Most of the focus on Dell’s near-term prospects involve who will get the chance to resurrect its fortunes and thereby get billions of dollars in return. The major byproduct of this is that Dell’s shares have rallied above $14 recently. That is an increase of 30% this year, compared to the S&P’s gain of less than 20%. All through this period, Dell’s earnings have gotten worse, and they are expected to deteriorate for the balance of the year.
Dell and Icahn may have their eyes on one another, but they also see on the recent earnings results of Microsoft Corp. (NASDAQ: MSFT) and Intel Corp. (NASDAQ: INTC), as well as the likely disappointing results from Hewlett-Packard Co. (NYSE: HPQ). Microsoft’s results show that its PC-based Windows franchise has run its course in terms of growth, and it has been unable to help its prospects with hardware products. Intel’s report showed a related problem. Sales of its PC chips have started to fall apart. Management claims it will refocus on smartphones and tablets, but there has been almost no acceptance of the new products it has offered to those sectors.
The bitter fight over Dell shows an enthusiasm that Dell can be “reinvented,” to use a business school term. But, in theory, Michael Dell’s management of his company has been no better or worse than that of Intel or Microsoft. Investors blame Steve Ballmer for Microsoft’s ills. His defenders say that, with deep roots in the PC industry, the world’s largest software company never had the chance to make a challenge to other companies as the market evolved toward smaller devices. Dell’s defenders say that he did his best to work in a dying industry as well. Both sets of analysis continue to avoid the fact that each company could have seen the future coming but ignored it.
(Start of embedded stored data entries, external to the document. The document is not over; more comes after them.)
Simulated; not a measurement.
{"formula": "FeSi", "space_group": "P2_13", "property": "sound speeds, the Debye temperature, and rough estimates of the thermal conductivity", "method": {"name": "Christoffel's equation for sound, starting from the crystal as relaxed in LAK", "program": "VASP 6.6.1", "in_general": "The elastic constants, from strained cells in the ground state's own method, give the speeds and the Debye temperature. Cahill's model gives the conductivity of a glass, and Slack's formula a rough one for the crystal, with no scattering calculated and the anharmonicity guessed from Poisson's ratio. In our test on 51 measured crystals, with r²SCAN's elastic constants, Slack's was typically off by a factor of 2.6, either way. The ground state's own program gives the stresses. Our own scripts fit the elastic constants to them, and apply the published formulas."}, "structure": {"cell": {"a": 4.507}, "sites": [["Fe", "4a", 0.1099, 0.1099, 0.1099], ["Si", "4a", 0.4037, 0.4037, 0.4037]], "relaxed_in": "LAK", "starting_structure": "a calculated one from the Materials Project"}, "values": {"longitudinal_sound_speed_of_a_polycrystal_in_km/s": null, "shear_sound_speed_of_a_polycrystal_in_km/s": null, "Debye_mean_of_the_sound_speeds_in_km/s": null, "highest_sound_speed_in_any_direction_in_km/s": null, "lowest_sound_speed_in_any_direction_in_km/s": null, "acoustic_impedance_of_a_polycrystal_in_MRayl": null, "Debye_temperature_from_the_elastic_constants_in_K": null, "least_lattice_thermal_conductivity_at_300_K_by_Cahill's_model_in_W/(m_K)": null, "lattice_thermal_conductivity_at_300_K_by_Slack's_formula_in_W/(m_K)": null}, "notes_on_the_results": {"notes": ["Sound, from the elastic constants by VASP's LAK: not settled. A strained cell lies 1.8 meV per atom higher than it would if its stress were linear in the strain, so the stresses give no reliable elastic constants. That can happen where a strain lets an open shell's orbitals or spins settle into another state, or where the crystal is near an instability."]}, "run_times": {"this_calculation": ["The learned potential PET-OMat, finite-difference Hessian to precondition DFT's relaxation, 9 runs (16 atoms): 12 to 15 s each on 4 vCPUs (AMD EPYC), summing to 2.0 min.", "VASP, LAK relaxation in a fixed cell for the elastic constants, 9 runs (16 atoms, 864 k-points, spin-polarised): from 68 min (3 steps) to 5.0 h (5 steps) on 32 vCPUs, summing to 28 h.", "Together these used 905 vCPU-hours."]}}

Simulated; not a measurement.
{"formula": "BaAg2Ta2O7", "space_group": "I4/mmm", "property": "Bader charges", "method": {"name": "r²SCAN, with Bader's analysis of the density", "program": "our DFT code", "known_error": "In our tests on over 100 crystals, our DFT code's and VASP's mean charges of an element differed by 0.01 e in the median, and by about 0.3 e at most, in perchlorates, where our DFT code's match a calculation with all the electrons."}, "notes": ["Sites are numbered by element in the order of the structure's list, and are given only where an element's atoms differ by 0.05 e or more.", "A Bader charge is not an oxidation state: in a salt it's usually smaller, and in an alloy it also counts how the atoms share the space.", "Our own script averages the atoms' charges, and gives any maximum of the density on a bond between two like atoms of a non-metal or metalloid to those atoms.", "The values leave out spin–orbit coupling.", "The remaining notes are on the crystal's structure and ground state.", "r²SCAN puts Cu's and Ag's filled d levels too high, so such a compound's gap is typically 0.8 to 1.5 eV too narrow, and can close."], "values": {"mean_charges_e": {"Ag": 0.64, "Ba": 1.58, "Ta": 3.02, "O": -1.27}, "charges_of_unlike_sites_e": {"O1": -1.37, "O2": -1.15, "O3": -1.3}, "mean_basin_volumes_Å3": {"Ag": 19.0, "Ba": 20.1, "Ta": 9.2, "O": 13.4}}, "structure": {"cell": {"a": 3.998, "c": 21.282}, "sites": [["Ag", "4d", 0, 0.5, 0.25], ["Ba", "2a", 0, 0, 0], ["Ta", "4e", 0, 0, 0.3997], ["O", "2b", 0, 0, 0.5], ["O", "4e", 0, 0, 0.3109], ["O", "8g", 0, 0.5, 0.0928]], "relaxed_in": "r²SCAN", "starting_structure": "a calculated one from the Alexandria database"}, "ground_state": {"method": "r²SCAN", "program": "our DFT code", "energy_above_hull_meV_per_atom": 71, "magnetic_order": "none"}, "run_times": {"this_property": ["Our DFT code, r²SCAN single point with Bader charges (12 atoms, 256 k-points): 17 s on 4 vCPUs (AMD EPYC)."]}}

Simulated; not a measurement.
{"formula": "CaPbAc2O6", "space_group": "P2_1/c", "property": "electric field gradients and quadrupole couplings", "method": {"name": "r²SCAN", "program": "dft", "known_error": "In our tests on 74 crystals, 83 quadrupole couplings of various elements lay typically 10% from the measured ones, and within 25% four times in five, though small ones can be far off."}, "notes": ["The gradients are for atoms at rest. Vzz is the tensor's principal value of largest size. A coupling is the size of eQVzz/h, for the isotope's tabulated quadrupole moment Q (Stone, IAEA, INDC(NDS)-0833, 2021). A site's number counts its element's sites in the structure's order.", "Spin–orbit coupling is left out, which can move the gradients at and beside Pb. In our tests it moved some heavy elements' by next to nothing, and Bi's in Bi₂Se₃ by over half.", "We haven't compared a gradient at Pb and Ac with measurement, so the known error doesn't cover it.", "The remaining notes are on the crystal's structure and ground state.", "The gap in r²SCAN is typically 20 to 30% too narrow, by our tests."], "caution": "Some of these results are doubtful; see the notes after them.", "structure": {"cell": {"a": 5.96, "b": 6.177, "c": 10.421, "beta": 124.87}, "sites": [["Ca", "2a", 0, 0, 0], ["Pb", "2d", 0.5, 0, 0.5], ["Ac", "4e", 0.264, 0.0529, 0.7494], ["O", "4e", 0.1467, 0.0458, 0.258], ["O", "4e", 0.2623, 0.6926, 0.0564], ["O", "4e", 0.3722, 0.2076, 0.0617]], "relaxed_in": "r²SCAN", "starting_structure": "a calculated one from the Alexandria database"}, "values": {"sites": {"Ca": {"Vzz_1e21_V_per_m2": 0.56, "asymmetry": 0.43, "isotope": "43Ca", "quadrupole_coupling_size_MHz": 0.548, "highest_NQR_line_MHz": 0.115}, "Pb": {"Vzz_1e21_V_per_m2": -5.22, "asymmetry": 0.92}, "Ac": {"Vzz_1e21_V_per_m2": -28.8, "asymmetry": 0.32}, "O1": {"Vzz_1e21_V_per_m2": 6.32, "asymmetry": 0.09, "Vzz_axis": "towards a neighbouring Pb", "isotope": "17O", "quadrupole_coupling_size_MHz": 3.91, "highest_NQR_line_MHz": 1.17}, "O2": {"Vzz_1e21_V_per_m2": 6.29, "asymmetry": 0.48, "Vzz_axis": "towards a neighbouring Pb", "isotope": "17O", "quadrupole_coupling_size_MHz": 3.89, "highest_NQR_line_MHz": 1.12}, "O3": {"Vzz_1e21_V_per_m2": 5.98, "asymmetry": 0.55, "Vzz_axis": "towards a neighbouring Pb", "isotope": "17O", "quadrupole_coupling_size_MHz": 3.7, "highest_NQR_line_MHz": 1.06}}}, "ground_state": {"method": "r²SCAN", "program": "dft", "energy_above_hull_meV_per_atom": 0, "magnetic_order": "none"}, "notes_on_the_results": {"notes": ["By Löwdin's projections, O1's p orbital along the axis of Vzz holds 1.54 electrons, and the two across it 1.70 each on average; O2's p orbital along the axis of Vzz holds 1.54 electrons, and the two across it 1.70 each on average; O3's p orbital along the axis of Vzz holds 1.55 electrons, and the two across it 1.70 each on average. These counts move charge from anions to cations, so they compare only between sites with like neighbours, and to about 0.03 electron. In our tests an imbalance of under 0.2 electron followed the gradient poorly.", "Where the asymmetry is near 1, Vzz's sign and axis say little."]}, "run_times": {"this_property": ["r²SCAN single point with electric field gradients (20 atoms, 120 k-points): 29 s on 16 vCPUs (Intel Xeon).", "r²SCAN single point (20 atoms, 120 k-points): 30 s on 16 vCPUs (Intel Xeon).", "Together these used 16 vCPU-minutes."]}}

The future has come around to crush Microsoft, Intel, Dell and HP. They have little prospect of gaining ground in businesses that they failed to attack for several years. The offers for Dell will not rise at all, no matter how heated the fight between Dell and Icahn is. The company is not worth more than either side has offered. As a matter of fact, the winner may find that losing was a better deal.